Dedualizing complexes and MGM duality

TL;DR

This paper establishes equivalences between derived categories of torsion modules and contramodules over adic completions of commutative rings, introducing dedualizing complexes and exploring the derived co-contra correspondence.

Contribution

It introduces two notions of dedualizing complexes for adic completions and constructs equivalences between their derived categories, advancing the understanding of derived co-contra duality.

Findings

Derived categories of torsion modules and contramodules are full subcategories of module categories.

Equivalence between derived categories of torsion modules and contramodules is established under weakly proregular ideals.

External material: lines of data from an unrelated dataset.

- CsNa2BO3 (#59): r²SCAN net spin moment 0.0 μB per atom
- K4SnO4 (#2): r²SCAN net spin moment 0.0 μB per atom
- KIr2GaSi (#107): PBE net spin moment 0.0 μB per atom
- Tm3Cu3In3N (#174): r²SCAN (remark: 4f moments left out) net spin moment 0.0 μB per atom
- Pt5AgP (#123): r²SCAN net spin moment 0.0 μB per atom
- CsLiO (#166): HSE06+D3 net spin moment 0.0 μB per atom
- m-Ni4B3: r²SCAN net spin moment 0.0 μB per atom
- KSmSe2 (#166): r²SCAN+rVV10 (remark: 4f moments left out) net spin moment 0.0 μB per atom
- NdPt (Cmcm): r²SCAN (remark: 4f moments left out) net spin moment 0.0 μB per atom
- ReRh2Ir (P63/mmc): r²SCAN net spin moment 0.0 μB per atom
- Y2Cu5As5 (#139): PBE net spin moment 0.0 μB per atom
- ReAlSi (#129): r²SCAN net spin moment 0.0 μB per atom
- Ca2MgGe2O7 (P-421m): r²SCAN net spin moment 0.0 μB per atom
- K2AgYBr6 (P21/c): r²SCAN+rVV10 net spin moment 0.0 μB per atom
- CsBaInTe3 (#63): r²SCAN+rVV10 net spin moment 0.0 μB per atom
- pyrochlore Lu2Pt2O7: r²SCAN net spin moment 0.0 μB per atom
- LaMg2Ir3 (#191): PBE net spin moment 0.0 μB per atom
- LaIrSi (#109): r²SCAN net spin moment 0.0 μB per atom
- CaScSn (I4/mmm): PBE net spin moment 0.0 μB per atom
- NaN3 (C2/m): r²SCAN+rVV10 net spin moment 0.0 μB per atom
- Ca2SbI (#166): r²SCAN net spin moment 0.0 μB per atom
- K2SiF6 (#164): r²SCAN net spin moment 0.0 μB per atom
- ZrNBr (#59): r²SCAN+D4 net spin moment 0.0 μB per atom
- elpasolite Cs2NaInF6: r²SCAN net spin moment 0.0 μB per atom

Computed values

At the r2SCAN+rVV10 level, Ce2Y4Zr3O14Cl2F2 in P-3m1 shows an energy of formation of -3.77 eV per atom.

According to DFT-r2SCAN, Sc2InN in P63/mmc has an energy of formation of -1.33 eV per atom.

According to DFT-r2SCAN, cubic Sc₆Pd₇Al₁₆ in Fm-3m has an energy of formation of -0.77 eV per atom.

According to DFT-r2SCAN, hexagonal Zr₄O in P6₃/mmc has an energy of formation of -1.14 eV per atom.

| Formula | Symmetry | Case | Functional | ΔHf [eV atom⁻¹] |
|---|---|---|---|---|
| Ir2SiGeP2 | Pm | 2 + 2 superlattice | PBEsol | -0.59 |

Computed values

Q: What does r2SCAN+rVV10 give for 6R-TaSe2?
A: The DOS within ~0.4 eV of EF is 0.534 states/eV per atom.

Q: What does r²SCAN give for Mn2CoGa [F-43m]?
A: The max. atomic spin moment ms is 3.676 μ_B.

Q: What does HSE06 give for ZnCdIn2Ga2Se4Te4 [C2]?
A: The mh* (harmonic average over directions) is 0.294 m₀ and the ΔH_mix relative to CdInGaSe2Te2 (C2) and ZnInGaSe2Te2 (C2) is 3.203 meV per atom.

Q: What does HISS give for Ti2Ru3Ni2Al3 [P4mm]?
A: The calculated Eg is 0.00 eV.

Task: estimate the HISS result for O at the P position (site 2 of 6) in GaB5P6 [P3m1] (16.7% O).
Answer: DOS within ~0.4 eV of EF 0.100 states/eV per atom

Q: What does r2SCAN-L give for a (100)-oriented film of SrScHfPt2 (about 9 Å thick)?
A: The DOS within ~0.2 eV of EF is 1.111 states/eV per atom.

Task: estimate the HSE06 result for the (101) Ga2SnBi2 surface [I4/mmm] (11.2 Å film) (remark: doubtful).
Answer: DOS within ~0.2 eV of EF 0.410 states/eV per atom

Task: estimate the r²SCAN result for Mn at the Ir position (site 2 of 2) in Zr2CrIr2CuAl2 [P-4m2] (1 in 8) (remark: doubtful).
Answer: lattice parameter along the a axis 4.397 Å, c 6.449 Å, ⟨d⟩ from the doped site to its 8 NNs 2.661 Å and atomic volume change ΔΩ/Ω0 -1.000 %

Q: What does r²SCAN give for the (11-20) BeHgZn2S4 surface [R3m] (5.6 Å film)?
A: The ionization energy is 6.29 eV.

Task: estimate the OFR2 result for NiPtSi2 [Pmn21].
Answer: DOS within ~0.4 eV of EF 0.285 states/eV per atom and ΔH_mix relative to NiSi (Pnma) and PtSi (Pnma) 15.23 meV per atom

Q: What does HSE06+D3 give for a freestanding sheet of PtSSe [R-3m] (1 layer)?
A: The energy of cleavage is 0.32 J m⁻².

Q: What does MACE-MPA-0 (machine-learned potential) give for the neutral Ti vacancy (next to 6 N) in Ti4NbCN4 [I4/mmm] (50-atom cell, from the pure elements)?
A: The energy of formation is 3.28 eV.

Task: estimate the r²SCAN result for Zn2BiSbN4 [Pmn21].
Answer: mh* (harmonic average over directions) 0.954 m₀

Task: estimate the RS-DDH result for MgZn5Se2Te4 [P3m1].
Answer: calculated widest DOS gap near the Fermi level EF 1.643 eV and calculated HOMO-LUMO gap 1.643 eV

Task: estimate the rVV10 result for a freestanding sheet of WMoS3Se [Cm] (5 layers).
Answer: energy of cleavage 0.51 J m⁻²

Task: estimate the HSE06 result for Fe2Co [P-3m1].
Answer: mean atomic volume 12.0 A^3/atom

Task: estimate the PBEsol result for the neutral Lu vacancy in LuF3 [Pm-3m] (32-atom cell).
Answer: total spin magnetic moment of the cell 3 μ_B and max. atomic spin moment ms 0.445 μ_B

Q: What does r2SCAN+SOC give for a neutral Y vacancy in YHfGe [P4/nmm] (24-atom cell)?
A: The DOS within ~0.4 eV of EF is 0.752 states/eV per atom.

Task: estimate the LDA result for O at the C position in Sc5C [R-3m] (1 in 4).
Answer: DOS within ~0.4 eV of EF 1.332 states/eV per atom

Task: estimate the LDA result for O at the N position (next to 2 Al, 1 Ga and 1 In) in InGaAl3N5 [Cm] (1 in 15) (remark: doubtful: it includes the strain energy of another functional's geometry).
Answer: substitution energy -0.98 eV

Q: What does r²SCAN give for Si at the N position in cubic Cu3N (11.1% Si)?
A: The total spin magnetic moment of the cell is 1 μ_B and the max. atomic spin moment ms is 0.140 μ_B.

Task: estimate the r2SCAN+D4 result for LiBeAs [P63mc].
Answer: mh* (harmonic average over directions) 0.235 m₀

Task: estimate the SevenNet-l3i5 (machine-learned potential) result for Na4TaNb3Se6Te2 [Cm].
Answer: ΔH_mix relative to Na2Nb2Se3Te (P3m1) and Na2Ta2Se3Te (P3m1) -1.289 meV per atom

Task: estimate the r2SCAN+D3(BJ)-ATM result for the (010) Rb2SrSn2Se4 surface [C2/m] (8.4 Å film) (remark: doubtful: it includes the strain energy of another functional's geometry).
Answer: E_surf 0.37 J m⁻²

Introduction of dedualizing complexes for different types of ideals enables new derived category equivalences.

Abstract

We show that various derived categories of torsion modules and contramodules over the adic completion of a commutative ring by a weakly proregular ideal are full subcategories of the related derived categories of modules. By the work of Dwyer-Greenlees and Porta-Shaul-Yekutieli, this implies an equivalence between the (bounded or unbounded) conventional derived categories of the abelian categories of torsion modules and contramodules. Over the adic completion of a commutative ring by an arbitrary finitely generated ideal, we obtain an equivalence between the derived categories of complexes of modules with torsion and contramodule cohomology modules. We also define two versions of the notion of a dedualizing complex over the adic completion of a commutative ring, one for an ideal with an Artinian quotient ring and the other one for a weakly proregular ideal, and use these to construct equivalences between the conventional as well as certain exotic derived categories of the abelian categories of torsion modules and contramodules. The philosophy of derived co-contra correspondence is discussed in the introduction.